Looking Back at 2014, a couple of things stood out in Texas art:

2014 was the year of Texas Modernism, or, rather, another year of Texas Modernism, in which the semi-recent history of Texas art and artists was further canonized  with the publication of Katie Robinson Edwards’ Midcentury Modern Art in Texas and several exhibitions, including George Grammer at the Old Jail Art Center in Albany.

2014 saw an uptick in the alternative-to-the-alternative art scene. In 2014 Glasstire’s listings editors were kept on their toes by a steady stream of fly-by-night events in all kinds of underutilized buildings and spaces organized by Texas artists. DB14, VBB, Alabama Song, Suplex, Deep Ellum Windows, The Black Guys, and others supplied alterna-action to the Texas art scene last year.

Temporary public art in Houston surged forward last year with Art League Houston  and Gus Kopriva of Redbud Gallery’s True North exhibition  pioneering new, more flexible ways of inserting art into the Houston landscape. Sparked by Patrick Renner’s 2013 Funnel Tunnel (still up at the end of 2014!), the Art League’s Art on The Esplanade project may have opened a door to grassroots public art.

The Glasstire crew all had different picks for important shows of 2014:

Bill Davenport enjoyed seeing some instututional retrospectives for Texas artists like Trenton Doyle Hancock at CAMH, Michael Sieben at UT Austin, and Chris Sauter‘s multi-venue anthology in San Antionio, and the Contemporary Arts Museum Houston’s triple threat show of emerging local artists.

It was the Amarillo Ramp’s 40th anniversary, with a commemorative exhibitions at the DMA, and a conservation project in Amarillo.

Both Rainey and Bill hated Richard Phillips’ show at the Dallas Contemporary last year,  but Rainey hated hated it, Bill loved hating it. We both agreed it was vile, which is different from bad. (just watch the video!)

Christina Rees wasn’t a fan either, as you might have read here earlier this year. And though she was too hoarse with bronchitis to make an appearance on video this week, she phoned in her 2014 picks:

DB14 in a warehouse in Trinity Groves in April. 23 artists. My favorite single artwork in Dallas this year was probably Darryl Lauster‘s disco ball in that show. I also really liked Greg Ruppe‘s contribution to Deep Ellum Windows. I really did love Draftsmen of the Apocalypse. I liked Margaret Meehan’s golems a lot, too. They were great. I enjoyed many things in the Urban Theater show, especially the Longos and the Kenny Scharf room. I loved the Dog and Cat show at the Blanton in Austin and the Hubbard and Birchler series in Marfa.”
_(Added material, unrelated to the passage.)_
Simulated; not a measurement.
{"formula": "CaPdZnSi2", "space_group": "I-4m2", "property": "electron–phonon coupling and superconductivity", "method": {"name": "Harmonic phonons and their coupling to the electrons by linear response in r²SCAN, without spin–orbit coupling, and then the isotropic Eliashberg equations, with an assumed μ* of 0.13, the conventional value (arXiv:cond-mat/9604124), which we take at the phonons' root mean square energy", "program": "dft", "known_error": "In our tests on 39 superconductors it gave 0.3 to 5.5 times the measured transition temperature, and typically 1.3 times, on 20 its λ was typically 1.5 times the value inferred from experiment, and a few metals that hardly superconduct, or don't, got transitions of up to 12 K."}, "notes": ["The mesh of phonons stands for a supercell 12 Å wide. The electrons' smearing of 0.4 eV, with which the phonons were calculated, can hide a weak charge-density wave. For the sums over the Fermi surface, the phonons and their coupling were interpolated onto a much denser mesh.", "A transition temperature of zero means that none was found down to 0.1 K."], "values": {"electron_phonon_coupling_lambda": 0.26, "lambda_by_the_element_that_moves": {"Ca": 0.03, "Pd": 0.08, "Zn": 0.05, "Si": 0.1}, "three_lowest_branches_share_of_lambda_percent": 32, "most_strongly_coupled_share_of_the_zone_that_gives_half_of_lambda_percent": 43, "superconducting_temperature_K": 0.0, "superconducting_temperature_at_other_mu_star_K": {"0.10": 0, "0.16": 0}, "superconducting_temperature_anisotropic_K": 0.0, "sommerfeld_coefficient_with_phonon_enhancement_mJ_per_K2_per_mol_of_formula_units": 3.9, "states_of_both_spins_at_fermi_level_per_eV_per_atom": 0.26, "plasma_energy_eV": 5.2, "root_mean_square_fermi_speed_1e6_m_per_s": 0.83, "coupling_weighted_logarithmic_mean_phonon_energy_meV": 19, "coupling_weighted_root_mean_square_phonon_energy_meV": 26, "lambda_times_mean_square_phonon_energy_meV2": 180, "phonon_energy_below_which_half_of_lambda_lies_meV": 17, "highest_phonon_energy_meV": 53}, "structure": {"cell": {"a": 4.109, "c": 10.266}, "sites": [["Ca", "2a", 0, 0, 0], ["Pd", "2c", 0, 0.5, 0.25], ["Zn", "2d", 0, 0.5, 0.75], ["Si", "4e", 0, 0, 0.3859]], "relaxed_in": "r²SCAN", "starting_structure": "a calculated one from the Open Quantum Materials Database"}, "ground_state": {"method": "r²SCAN", "program": "dft", "energy_above_hull_meV_per_atom": 0, "magnetic_order": "none"}, "notes_on_the_results": {"notes": ["With an eighth of the points on the mesh for the Fermi surface, λ comes out within 1%. The full mesh's density of states is within 3% of the converged one. The phonons' own mesh wasn't refined. At q = (0.5, 0, 0.5) in the reciprocal axes of the cell that is given, where a distortion would double the primitive cell, the phonons are merely interpolated, so an instability there could be missed."]}, "run_times": {"this_property": ["r²SCAN single point, 2 runs (5 atoms): 7 s (128 k-points) and 17 s (972 k-points) on 4 vCPUs (Intel Xeon).", "r²SCAN relaxation (5 atoms, 512 k-points, 5 steps): 22 s on 4 vCPUs (Intel Xeon).", "r²SCAN DFPT electron–phonon coupling with its ground state, Boltzmann resistivity and Eliashberg equations (5 atoms, 432 k-points, 16-point q-mesh, 16,000-point fine k- and q-mesh): 81 min on 16 vCPUs (Intel Xeon).", "Together these used 22 vCPU-hours."]}}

Glasstire itself passed a few milestones: we were fortunate enought to add Christina Rees as Senior Texas Editor, at last gaining a permanent presence in the booming Dallas art scene. In 2014 Glasstire finally became important enough to hack, and we began shooting videos like this one, which, despite their woeful acting and primitive production, people thankfully, still watch!